THE FIGURES THEMSELVES
These four were released as a boxed set as part of Fun 4 All’s G.I. Joe: Classic Collection in 1998. They used the same molds as the single-packed keychains, but in alternate color schemes. Like the previously reviewed Action Marine, all four “keychains” are fully articulated figures with a removable keychain attachment. And, just like that figure, all four of mine are missing said attachment, because I didn’t really buy them to be keychains.

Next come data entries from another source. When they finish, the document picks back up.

Relaxed point defects in GaAlAs2 (P-4m2)

Each is one defect in a periodic cell, named by the atoms that it adds and removes. Nearby atoms may have rearranged, and its site needn't be the most stable one. Unless it was free, the lattice is the bulk crystal's, which may come from another functional.

One As vacancy (Al12As23Ga12, charge +3), relaxed in r2SCAN:
47
Lattice="-4.0131 -8.0262 -5.6668 4.0131 -8.0262 5.6668 -8.0262 4.0131 5.6668" pbc="T T T"
Al -6.446 -6.023 -2.528
As -2.058 -12.037 -1.456
As -5.996 -8.07 -1.403
As -2.022 -8.076 -1.387
As -6.011 -3.975 -1.385
As -2.029 -3.961 -1.395
Ga -4.037 -11.987 0.01
Ga -4.015 -7.997 0.049
Ga -8.036 -4.043 0.048
Ga -4.015 -4.04 0.049
As -4.025 -10.017 1.425
As -8.009 -6.045 1.418
As -3.987 -6.019 1.445
As 0.003 -6.019 1.425
As -8.012 -1.994 1.381
As -4.024 -2.023 1.422
As -0.015 -2.024 1.449
As -0.016 -10.03 1.461
Al -6.049 -10.033 2.794
Al -2.05 -10.023 2.84
Al -10.011 -6.006 2.791
Al -6.001 -6.004 2.819
Al -6.01 -2.017 2.842
Al -2.044 -2.024 2.829
Al -1.985 -6.017 2.852
Al -9.608 -2.006 3.154
As -5.974 -12.04 4.208
As -5.975 -8.043 4.222
As -2.007 -8.029 4.242
As 1.951 -8.024 4.205
As -6.021 -4.02 4.239
As -1.997 -4.01 4.239
As -6.015 0 4.225
Ga -8.032 3.582 5.34
Ga -8.029 -7.619 5.361
Ga -4.007 -4.006 5.637
Ga -0.026 -8.086 5.67
Ga -3.991 -7.984 5.673
Ga -7.995 -3.998 5.68
Ga -7.997 -0.022 5.669
Ga -4.034 -0.016 5.667
As 0.006 -6.027 7.012
As -3.998 -5.997 7.063
As -4.016 -2.018 7.059
Al -5.988 -6.028 8.451
Al -1.996 -6.043 8.46
Al -5.995 -2.002 8.457

One As vacancy (Al12As23Ga12, charge -3), loosely relaxed in r2SCAN:
47
Lattice="-4.0131 -8.0262 -5.6668 4.0131 -8.0262 5.6668 -8.0262 4.0131 5.6668" pbc="T T T"
Al -3.067 -6.04 -3.528
Al -2.036 -10.1 -2.77
Al -5.624 -6.026 -2.758
As -2.132 -7.929 -1.612
As -2.125 -4.102 -1.595
As -6.054 -8.053 -1.376
As -6.023 -3.994 -1.385
As -1.834 -12.086 -1.301
Ga -0.116 -8.003 -0.093
Ga -0.132 -4.022 -0.091
Ga -3.909 -12.082 0.022
Ga -3.988 -8.06 -0.024
Ga -3.982 -3.954 -0.024
Ga -8.048 -3.949 -0.011
Ga -11.785 -3.818 0.325
As -3.962 -10.046 1.434
As 0.046 -9.96 1.411
As -8.066 -6.009 1.405
As -3.994 -6.003 1.391
As 0.015 -6.016 1.398
As -0.024 -2.084 1.426
As -8.326 -1.994 1.452
As -4.065 -1.988 1.459
Al -5.979 -10.035 2.833
Al -6.02 -6.018 2.785
Al -1.99 -6.026 2.825
Al -6.187 -1.998 2.773
Al -1.933 -10.029 2.85
Al 2.036 -9.977 2.898
Al 2.022 -6.034 2.898
Al -2.014 -2.02 2.861
As -5.996 -12.063 4.188
As -5.978 -8 4.191
As -6.054 -4.003 4.207
As -6.069 -0.007 4.215
As -1.941 -8.017 4.265
As -1.971 -4.036 4.276
As 2.191 -8 4.372
Ga -3.993 -8.068 5.651
Ga 0.11 -8.004 5.683
Ga -4.023 -4.025 5.665
Ga -4.057 -0.015 5.671
Ga -7.751 -8.236 6.002
As -3.974 -6.034 7.082
As -4.014 -2.022 7.103
As 0.218 -6.037 7.156
Al -1.898 -6.022 8.457

One As vacancy (Al12As23Ga12, charge +1), relaxed in r2SCAN:
47
Lattice="-4.0131 -8.0262 -5.6668 4.0131 -8.0262 5.6668 -8.0262 4.0131 5.6668" pbc="T T T"
Ga -3.991 -8.01 -5.569
Al -2.277 -6.081 -2.96
Al -5.794 -6.07 -2.889
As -2.061 -8.041 -1.451
As -5.967 -4.054 -1.45
As -2.067 -4.048 -1.48
As -2.022 -12.05 -1.417
As -5.988 -8.048 -1.436
Ga -4.018 -12.051 0.036
Ga -4.019 -8.047 0.023
Ga -8.002 -4.038 -0.027
Ga -4.009 -4.005 0.018
As -4.001 -10.044 1.439
As -8.03 -6.036 1.399
As -4.01 -6.029 1.424
As -0.008 -6.012 1.427
As -8.139 -2.036 1.417
As -4.056 -2.009 1.436
As -0.033 -2.037 1.438
As 0.024 -9.984 1.477
Al -6.023 -10.041 2.824
Al -10.035 -6.026 2.812
Al -6.027 -6.007 2.812
Al -2.016 -6.037 2.847
Al -6.09 -2.016 2.829
Al -2.007 -10.048 2.864
Al -2.042 -2.038 2.856
As -5.971 -8.03 4.236
As -6.022 -4.019 4.236
As -6.025 -0.006 4.228
As -6.029 -12.01 4.277
As -2.003 -8.041 4.263
As 2.033 -7.994 4.304
As -1.996 -4.039 4.259
Ga -8.002 -7.745 5.506
Ga -8.045 -3.967 5.61
Ga -8.057 -0.028 5.599
Ga -4.01 -0.001 5.64
Ga -3.99 -8.038 5.706
Ga -0.003 -8.029 5.69
Ga -4.008 -4.02 5.662
As -3.967 -6.014 7.093
As 0.11 -6.025 7.116
As -4.002 -2.008 7.065
Al -5.952 -6.007 8.534
Al -1.958 -6.013 8.524
Al -5.998 -2.016 8.483

One As vacancy (Al12As23Ga12, charge -1), relaxed in r2SCAN:
47
Lattice="-4.0131 -8.0262 -5.6668 4.0131 -8.0262 5.6668 -8.0262 4.0131 5.6668" pbc="T T T"
Al -2.063 -10.004 -2.861
Al -2.589 -6 -2.752
Al -5.46 -6.011 -2.708
As -2.017 -12.063 -1.51
As -5.995 -8.034 -1.364
As -2.044 -8.036 -1.419
As -2.056 -3.974 -1.384
As -6.011 -3.999 -1.343
Ga -3.936 -12.093 0.01
Ga -0.024 -8.135 -0.021
Ga -8.078 -3.971 0.018
Ga -0.037 -3.897 -0.01
Ga -3.996 -8.073 0.055
Ga -4.025 -3.935 0.081
As 0.041 -10.297 1.346
As -3.924 -10.079 1.43
As -8.064 -6.01 1.41
As -4.015 -6.018 1.441
As -0.041 -6.027 1.35
As -0.047 -1.753 1.36
As -8.329 -2 1.503
As -4.093 -1.955 1.511
Al -5.953 -10.042 2.767
Al -6.05 -6.027 2.817
Al -2.001 -6.037 2.845
Al 1.951 -6.031 2.754
Al -6.198 -1.992 2.848
Al -1.907 -10.079 2.854
Al -2.007 -1.972 2.859
As -6.007 -12.021 4.185
As -5.998 -8.057 4.186
As 1.984 -8.026 4.166
As -6.038 -4.026 4.232
As -1.956 -4.021 4.244
As -6.045 0.025 4.242
As -1.97 -8.05 4.266
Ga -8.038 -11.545 5.557
Ga -8.019 -8.559 5.562
Ga -3.994 -4.016 5.637
Ga -4.023 -8.081 5.664
Ga 0.049 -7.995 5.7
Ga -4.022 0.005 5.659
As -3.924 -6.036 7.056
As -4.006 -2.016 7.065
As 0.307 -6.022 7.171
Al -5.981 -6.056 8.454
Al -1.862 -6.018 8.464

One As vacancy (Al12As23Ga12, charge -2, atomic moments summing to 0.5 μB), relaxed in r2SCAN:
47
Lattice="-4.0131 -8.0262 -5.6668 4.0131 -8.0262 5.6668 -8.0262 4.0131 5.6668" pbc="T T T"
Al -2.972 -5.986 -3.305
Al -2.025 -10.08 -2.787
Al -5.608 -6.041 -2.708
As -2.12 -7.94 -1.586
As -2.136 -4.069 -1.569
As -6.051 -8.067 -1.359
As -6.026 -3.991 -1.368
As -1.863 -12.087 -1.34
Ga -0.097 -8.021 -0.094
Ga -0.119 -4.006 -0.103
Ga -3.909 -12.088 0.025
Ga -3.991 -8.062 -0.01
Ga -4.003 -3.959 0.005
Ga -8.051 -3.946 0.01
Ga -11.871 -3.784 0.186
As -3.946 -10.053 1.427
As 0.048 -10.034 1.389
As -8.062 -6.011 1.403
As -3.998 -6.013 1.403
As 0 -6.013 1.386
As -0.026 -2.017 1.417
As -8.328 -1.987 1.47
As -4.072 -1.987 1.469
Al -5.966 -10.03 2.81
Al -6.026 -6.011 2.788
Al -1.994 -6.032 2.83
Al -6.187 -1.998 2.792
Al -1.929 -10.042 2.852
Al 2.007 -6.027 2.86
Al -2.022 -2.017 2.868
As -5.99 -12.041 4.197
As -5.959 -8.006 4.178
As -6.045 -4.005 4.214
As -6.063 0 4.222
As -1.941 -8.027 4.266
As 2.122 -8 4.325
As -1.956 -4.041 4.268
Ga -3.989 -8.072 5.654
Ga 0.084 -8.003 5.702
Ga -4.007 -4.02 5.654
Ga -4.056 -0.02 5.679
Ga -7.782 -8.31 5.873
As -3.953 -6.03 7.073
As -4.01 -2.027 7.099
As 0.241 -6.031 7.174
Al -5.98 -5.978 8.521
Al -1.894 -6.021 8.468

One As vacancy (Al12As23Ga12, charge -4, atomic moments summing to 0.4 μB), loosely relaxed in r2SCAN:
47
Lattice="-4.0131 -8.0262 -5.6668 4.0131 -8.0262 5.6668 -8.0262 4.0131 5.6668" pbc="T T T"
Ga -3.857 -7.708 -5.275
Al -2.999 -6.018 -3.467
Al -5.592 -6.021 -2.921
Al -2.021 -10.081 -2.768
As -2.074 -7.912 -1.599
As -2.076 -4.123 -1.582
As -6.031 -8.019 -1.43
As -6.015 -4.026 -1.431
As -1.87 -12.083 -1.325
Ga -3.971 -8.051 -0.056
Ga -0.109 -8.035 -0.066
Ga -3.975 -3.969 -0.054
Ga -0.113 -4.001 -0.06
Ga -3.932 -12.086 0.016
Ga -8.02 -3.947 -0.015
Ga 0.149 -12.362 0.395
As -3.982 -10.037 1.421
As 0.032 -10.004 1.413
As -8.042 -6.012 1.407
As -3.999 -6.009 1.391
As 0.018 -6.022 1.398
As -4.02 -1.999 1.437
As 0.011 -2.04 1.425
As -8.244 -2 1.471
Al -1.949 -10.034 2.842
Al -6.012 -6.043 2.811
Al -1.99 -6.028 2.818
Al -6.124 -1.997 2.764
Al -1.977 -2.013 2.845
Al -5.981 -10.037 2.857
Al 2.004 -9.998 2.9
Al 2.005 -6.033 2.888
As -6.027 -12.049 4.242
As -6.025 -8.017 4.242
As -6.045 -4.006 4.213
As -6.053 -0.005 4.221
As -1.965 -8.019 4.261
As 2.158 -8.002 4.341
As -1.983 -4.032 4.266
Ga -4.008 -8.074 5.667
Ga 0.092 -8.003 5.671
Ga -4.028 -4.022 5.67
Ga -4.021 -0.01 5.651
As -3.997 -6.031 7.094
As -4.008 -2.014 7.105
As 0.157 -6.037 7.153
Al -1.934 -6.001 8.482

One Ga vacancy (Al12As24Ga11, charge -3), loosely relaxed in r2SCAN:
47
Lattice="-4.0131 -8.0262 -5.6668 4.0131 -8.0262 5.6668 -8.0262 4.0131 5.6668" pbc="T T T"
Al -2.104 -10.069 -2.886
Al -5.917 -5.994 -2.889
Al -2.103 -5.98 -2.877
As -6.017 -8.025 -1.45
As -2.016 -8.026 -1.464
As -1.991 -12.054 -1.43
As -6.024 -4.012 -1.42
As -1.99 -3.999 -1.42
Ga -8.118 -4.009 -0.087
Ga -4.012 -8.031 -0.019
Ga -0.035 -8.029 -0.006
Ga -4.002 -3.987 -0.005
Ga -0.007 -12.117 0.083
Ga 0.002 -3.938 0.079
As 0.008 -14.206 1.304
As -0.002 -1.849 1.301
As -4.019 -10.037 1.415
As 0.01 -10.031 1.421
As -8.049 -6.012 1.408
As -4.021 -6.02 1.419
As 0.005 -6.026 1.42
As -8.047 -2.021 1.424
As -3.998 -1.986 1.425
Al -2.002 -10.034 2.828
Al -6.046 -6.033 2.827
Al -2.004 -6.032 2.836
Al -6.022 -1.991 2.819
Al -1.911 -2.026 2.782
Al -6.007 -10.128 2.886
Al 1.996 -9.938 2.899
Al 1.992 -6.119 2.897
As -6.038 -8.04 4.238
As -6.032 -4.012 4.236
As -2.01 -4.018 4.245
As -6.03 0.009 4.237
As -2.013 -8.033 4.253
As -6.205 -12.044 4.354
As 2.2 -8.029 4.374
Ga 0.093 -8.019 5.588
Ga -4.034 -8.028 5.678
Ga -4.018 -4.018 5.684
Ga 0.021 -4.046 5.669
Ga -4.01 -0.006 5.657
As -4.013 -6.022 7.109
As 0.016 -6.043 7.1
As -4.015 -2.008 7.104
Al -1.976 -5.932 8.547

One Ga vacancy (Al12As24Ga11, charge -2, atomic moments summing to 0.6 μB), loosely relaxed in r2SCAN:
47
Lattice="-4.0131 -8.0262 -5.6668 4.0131 -8.0262 5.6668 -8.0262 4.0131 5.6668" pbc="T T T"
Al -2.065 -10.053 -2.873
Al -5.985 -6.024 -2.864
Al -2.035 -6.012 -2.861
As -2.012 -12.064 -1.448
As -6.032 -8.035 -1.423
As -2.009 -8.035 -1.437
As -6.016 -4.013 -1.428
As -2.01 -3.99 -1.437
Ga -8.113 -4.019 -0.1
Ga -0.004 -12.098 -0.004
Ga -4.016 -8.031 -0.009
Ga -0.012 -8.031 -0.013
Ga -4.007 -3.992 -0.001
Ga -0.005 -3.945 0.022
As 0.005 -14.125 1.378
As -4.019 -10.042 1.412
As 0.014 -10.046 1.422
As -8.039 -6.007 1.409
As -4.019 -6.019 1.418
As 0.005 -6.018 1.415
As -8.023 -2.023 1.408
As -4.007 -1.984 1.42
As -0.005 -1.883 1.352
Al -2.006 -10.039 2.818
Al -6.039 -6.027 2.823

The most standard member of the team is the Action Soldier, a member of the US Army Corps. This one in particular is wearing MP gear, showcasing a slight variant. The figure stands 3 3/4 inches tall and he has 14 points of articulation. The Action Soldier features a few parts in common with the previously reviewed Marine. They share a head, pelvis, and upper legs. The other parts are unique to the Soldiers. For whatever reason, the Soldier actually has a slightly smaller build than the other three figures, despite the original 12-inch Joes all using the same basic body. But, I guess a little bit of variety isn’t the worst thing. The sculpt is a decent offering, though he’s definitely on the softer side detailing-wise. His paint is the main defining part of this releases. It’s okay, but rather on the simple side. He lacks any sort of paint on his torso, not even on his web gear or grenades. Also, what paint he does have is rather prone to chipping, though the Soldier has held up the best of the four in this set.
The pilot is one of the more intricately designed of these figures; unlike the Marine and the Soldier, he and the Diver are actually based on fully decked-out Joes with parts from some of the supplemental sets. He’s seen here in his full pilot’s gear…or he would be if mine weren’t missing a few pieces. The Pilot is sporting an all-new sculpt, and while it’s still not quite up to Hasbro par, it’s certainly a stronger sculpt than either of the other two I’ve looked at, and is perhaps the strongest in the set. The details are more numerous, and the overall construction is a bit less rudimentary. He also gives us our only true look at the “standard” Joe head, which is a decent replica of the old 12-inch figures. His paintwork is fairly decent, and certainly better spread out and more complete than the Soldier’s. The blue/yellow combo is another non-standard look, but it works well, and it’s slightly less situational than the others in the set. The Pilot was the only one of these to actually include an accessory, which was a removable helmet. Unfortunately, I’ve lost mine, which is a real shame.
Like the Pilot, the Action Diver is a more intricately designed figure, also patterned on a fully kitted-out 12-inch Joe. The frogman get-up is actually one of my favorite classic Joe designs, and by far the most distinctive of the Navy looks. The sculpt is rivaled only by the Pilot in terms of quality. He’s got one of the most organic sculpts of the bunch, and definitely the one with the sharpest detailing. I also really dig that clear visor on the goggles; it’s a small touch that really helps the figure. Unfortunately, the Diver has one main drawback: he’s the member of the set most affected by the low quality plastic used for these figures. On both versions of the Diver own, the front piece of the pelvis has broken off; it’s a minor issue, and still leaves you with a workable figure, but it’s annoying to say the least. The Diver is actually the only figure in this set to get more paintwork than his single-carded release. Since he’s molded in orange (an alternate color scheme that actually hails form Adventures of GI Joe, the less military-themed precursor to Adventure Team), all of the straps and such are actually painted black, whereas the regular figure was just molded in black and thereby left them unpainted.
The final piece of this set is the one figure I’ve looked at before, more or less. These keychains were based on Hasbro’s commemorative 30th Anniversary figures from 1994, and while those figures included alternate color schemes for both the Pilot and the Diver, the Marine and Soldier didn’t get second releases, so these had to be made up. The Marine gets a desert camo look, which certainly makes him quickly identifiable as distinct from the standard release. Also, for whatever reason, he swaps out his lower legs for those of the Soldier, giving him tucked-in boots. Not 100% sure why, but it certainly works.
THE ME HALF OF THE EQUATION
As I noted in my Marine review, it was these keychains that introduced me to 3 3/4-inch Joes. This set was actually the last of the keychain offerings I procured. After finding the standard releases of the Diver, the Pilot, and the Marine, I was quite thrilled to find this pack at the KB just outside the town where my family vacationed over the summers. At the time, I was in the midst of quite a G.I. Joe kick, and these really hit the spot. Admittedly, they aren’t the greatest offerings. They’re fun, but definitely lower quality than a lot of figures from the same era.